Abstract
Reason(s) for writing and research problem(s): Previous research on post-war society emphasized structural violence with subsequent reconciliation processes.
Aims of the paper (scientific and/or social): Researchers have focused on the importance of narratives, but they have neither highlighted narratives about reconciliation nor analyzed conditions for reconciliation in post-war interviews.
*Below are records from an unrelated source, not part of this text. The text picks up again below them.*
| 900 | 3×10¹⁸ | −0.339 | +503 | +514 | +473 | +505 | +295 | 4.26×10¹⁶ |
| 900 | 10¹⁹ | −0.247 | +435 | +476 | +495 | +446 | +351 | 1.35×10¹⁷ |
| 900 | 3×10¹⁹ | −0.160 | +345 | +388 | +415 | +357 | +275 | 3.95×10¹⁷ |
| 900 | 10²⁰ | −0.063 | +246 | +289 | +320 | +258 | +176 | 1.24×10¹⁸ |
| 900 | 3×10²⁰ | +0.033 | +160 | +202 | +239 | +173 | +90 | 3.18×10¹⁸ |
| 900 | 10²¹ | +0.156 | +74 | +115 | +151 | +89 | +8 | 7.17×10¹⁸ |

With four different tenths of the k-points left out of the fit, the mean S at 300 K and 10¹⁹ holes per cm³ is +269.9, +270.3, +270.7 and +269.9.

With electrons, BoltzTraP2's sums give the following, with S in μV/K:

| T (K) | Net doping per cm³ | Fermi level into the band (eV) | S xx | S yy | S zz | Mean S | Mean S in the second model | σ/τ (S/(m s)) |
| --- | --- | --- | --- | --- | --- | --- | --- | --- |
| 300 | 10¹⁷ | −0.095 | −529 | −523 | −494 | −522 | −455 | 8.89×10¹⁵ |
| 300 | 3×10¹⁷ | −0.066 | −435 | −429 | −399 | −428 | −361 | 2.66×10¹⁶ |
| 300 | 10¹⁸ | −0.033 | −333 | −327 | −296 | −326 | −260 | 8.76×10¹⁶ |
| 300 | 3×10¹⁸ | −0.001 | −243 | −237 | −204 | −236 | −172 | 2.55×10¹⁷ |
| 300 | 10¹⁹ | +0.042 | −155 | −148 | −106 | −147 | −86 | 7.66×10¹⁷ |
| 300 | 3×10¹⁹ | +0.096 | −92 | −83 | −32 | −84 | −26 | 1.81×10¹⁸ |
| 300 | 10²⁰ | +0.179 | −66 | −50 | −22 | −58 | +31 | 3.70×10¹⁸ |
| 300 | 3×10²⁰ | +0.259 | −62 | −45 | +1 | −55 | +28 | 6.92×10¹⁸ |
| 300 | 10²¹ | +0.380 | −39 | +2 | +15 | −28 | +5 | 1.38×10¹⁹ |
| 600 | 10¹⁷ | −0.264 | −650 | −634 | −583 | −637 | −556 | 5.45×10¹⁵ |
| 600 | 3×10¹⁷ | −0.207 | −562 | −542 | −489 | −548 | −463 | 1.62×10¹⁶ |
| 600 | 10¹⁸ | −0.144 | −460 | −439 | −386 | −445 | −360 | 5.36×10¹⁶ |
| 600 | 3×10¹⁸ | −0.086 | −368 | −347 | −293 | −353 | −267 | 1.58×10¹⁷ |
| 600 | 10¹⁹ | −0.019 | −272 | −249 | −193 | −257 | −169 | 4.96×10¹⁷ |
| 600 | 3×10¹⁹ | +0.049 | −197 | −171 | −112 | −181 | −86 | 1.29×10¹⁸ |
| 600 | 10²⁰ | +0.137 | −141 | −109 | −52 | −125 | −9 | 3.09×10¹⁸ |
| 600 | 3×10²⁰ | +0.231 | −110 | −72 | −22 | −95 | +34 | 6.23×10¹⁸ |
| 600 | 10²¹ | +0.365 | −64 | −21 | −16 | −53 | +22 | 1.27×10¹⁹ |
| 900 | 10¹⁷ | −0.367 | −235 | −353 | −414 | −283 | −436 | 1.83×10¹⁶ |
| 900 | 3×10¹⁷ | −0.347 | −341 | −418 | −439 | −372 | −442 | 2.13×10¹⁶ |
| 900 | 10¹⁸ | −0.292 | −474 | −473 | −437 | −471 | −415 | 3.78×10¹⁶ |
| 900 | 3×10¹⁸ | −0.214 | −456 | −425 | −369 | −439 | −340 | 9.74×10¹⁶ |
| 900 | 10¹⁹ | −0.120 | −367 | −330 | −272 | −348 | −241 | 3.09×10¹⁷ |
| 900 | 3×10¹⁹ | −0.030 | −283 | −244 | −185 | −264 | −152 | 8.61×10¹⁷ |
| 900 | 10²⁰ | +0.077 | −204 | −162 | −105 | −185 | −62 | 2.37×10¹⁸ |
| 900 | 3×10²⁰ | +0.188 | −146 | −103 | −57 | −130 | +3 | 5.28×10¹⁸ |
| 900 | 10²¹ | +0.339 | −82 | −44 | −48 | −72 | +33 | 1.12×10¹⁹ |

With four different tenths of the k-points left out of the fit, the mean S at 300 K and 10¹⁹ electrons per cm³ is −146.8, −146.7, −146.6 and −146.7.

### Limits

The error bar on a Seebeck coefficient from the bands alone is its largest change when a tenth of the k-points is left out of the fit. That covers the sampling alone, and not the functional or the model. Along [1 0 2] the holes' mass is over 3, so their motion that way would be by hopping, and band transport's values along it aren't to be believed. Spin–orbit coupling is left out of S9, though heavy elements make up much of a band edge in the run that relaxed the cell, so that side's mass is uncertain. No power factor is given. It would need the static permittivity and the elastic constants of this cell from DFT. The bands are taken as rigid, and as they are at 0 K. Whether the crystal can be doped so far, or survives these temperatures, isn't decided here.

One aim of the article is analyzing markers for reconciliation and implacability, the second is describing conditions for reconciliation which are actualized in those stories.
Methodology/Design: This article analyzes retold experiences of 27 survivors from the war in Bosnia and Herzegovina between 1992 and 1995. The material for the study was gathered through qualitative interviews with 27 individuals who survived the war in north-western Bosnia and Herzegovina.
Research/paper limitations: Interactive dynamics which prevailed during the war associate post-war reconciliation with the war time.
Results/Findings: These stories of reconciliation, implacability and conditions for reconciliation, are not created in relation to the war as a whole only but also in relation to one’s own and other’s personal actions during the war.
General conclusion: These stories on reconciliation become a forum for confrontation between us and them – not least through dissociation from others war actions. In the interviewees stories implacability is predominant however reconciliation is said to be possible if certain conditions are met. These conditions are, among others, justice for war victims, that the perpetrators’ recognize their crimes and display strong emotions (for example remorse and shame).